* Exercise prompt
Would you output the entries below only from the line containing "## CuGeON (Pmc21, #26)" through the line containing "computed E_g: 3.05 eV", exactly as they stand and with both ends included?

* Collected data entries
+ + +

Computed values

## La2Hf2O7 (P21/c, #14)
HSE06 hybrid DFT results
computed E_g: 5.30 eV
experimental value: La2Hf2O7 (amorphous): optical gap 5.43 eV (film, indirect, annealed at 850 C, transmittance Tauc plot)

## Cs2PbO2 (P-1)
G0W0 with spin-orbit coupling results
computed E_g: 3.37 eV

## K2PdS2 (Immm, #71)
HSE06 hybrid DFT results
computed E_g: 2.24 eV

## CuGeON (Pmc21, #26)
r²SCANh results
computed E_g: 2.05 eV

## Mg8AlSb7F40 (P1, #1)
HSE06 hybrid DFT results
computed E_g: 5.65 eV

## K2GeTe4 (P21/c, #14)
HSE06 hybrid DFT results
computed E_g: 1.70 eV

## Ag40Sb7BS32 (Cm, #8)
r²SCANh results
computed E_g: 1.60 eV

## Mn8Si2B3 (Pmmn, #59)
r2SCAN meta-GGA results
computed E_g: 0.00 eV

## PbGeS2 (P21/c, #14)
HSE06 hybrid DFT results
computed E_g: 1.77 eV

## BaSrTi2O6 (P4/mmm)
r²SCANh results
computed E_g: 3.05 eV
experimental value: Ba0.5Sr0.5TiO3 (alloy, Pm-3m): optical gap 3.96 eV (film)

## ZnAlSbTe (R3m)
DD-RSH-CAM with spin-orbit coupling results
computed E_g: 2.04 eV

## Ni3IrSi2 (Pmc21)
r2SCAN meta-GGA results
computed E_g: 0.00 eV

## HgCdO2 (C2/m, #12)
DD-r²SCANH with spin-orbit coupling results
computed E_g: 2.53 eV

## La2ZnO4 (Cmce, #64)
HSE06 hybrid DFT results
computed E_g: 3.53 eV

## V5GaC2 (Immm, #71)
HSE06 hybrid DFT results
computed E_g: 0.00 eV

## Rb2MnF6 (P63mc, #186)
r²SCAN+U results
computed E_g: 4.13 eV

## CaMg2Bi2 (P-3m1, #164)
HSE06 hybrid DFT results
computed E_g: 1.06 eV

## Tm2Mg3Ru (P4/mmm)
r2SCAN meta-GGA results
remark: 4f levels left out
computed E_g: 0.00 eV

## Ga2Te5 (I4/m, #87)
HSE06 hybrid DFT results
computed E_g: 1.63 eV
experimental value: Ga2Te5 (I4/m): smallest direct gap 1.36 eV (film, optical absorption corrected for scattering)

## Rb3Y(BO3)2 (Pnnm, #58)
HSE06 hybrid DFT results
computed E_g: 4.75 eV

## Ba3(BO3)P (P63/mmc)
HSE06 hybrid DFT results
computed E_g: 2.27 eV

## Hf6Zn6N (Fd-3m, #227)
r²SCAN+rVV10 results
computed E_g: 0.00 eV

## anti-Ruddlesden-Popper Sr4P2O (I4/mmm, #139)
DD-r²SCANH with spin-orbit coupling results
computed E_g: 2.32 eV

## Ba3(BO3)As (P63/mmc, #194)
DD-RSH-CAM with spin-orbit coupling results
computed E_g: 2.82 eV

+ + +

* Answer space
## CuGeON (Pmc21, #26)
r²SCANh results
computed E_g: 2.05 eV

## Mg8AlSb7F40 (P1, #1)
HSE06 hybrid DFT results
computed E_g: 5.65 eV

## K2GeTe4 (P21/c, #14)
HSE06 hybrid DFT results
computed E_g: 1.70 eV

## Ag40Sb7BS32 (Cm, #8)
r²SCANh results
computed E_g: 1.60 eV

## Mn8Si2B3 (Pmmn, #59)
r2SCAN meta-GGA results
computed E_g: 0.00 eV

## PbGeS2 (P21/c, #14)
HSE06 hybrid DFT results
computed E_g: 1.77 eV

## BaSrTi2O6 (P4/mmm)
r²SCANh results
computed E_g: 3.05 eV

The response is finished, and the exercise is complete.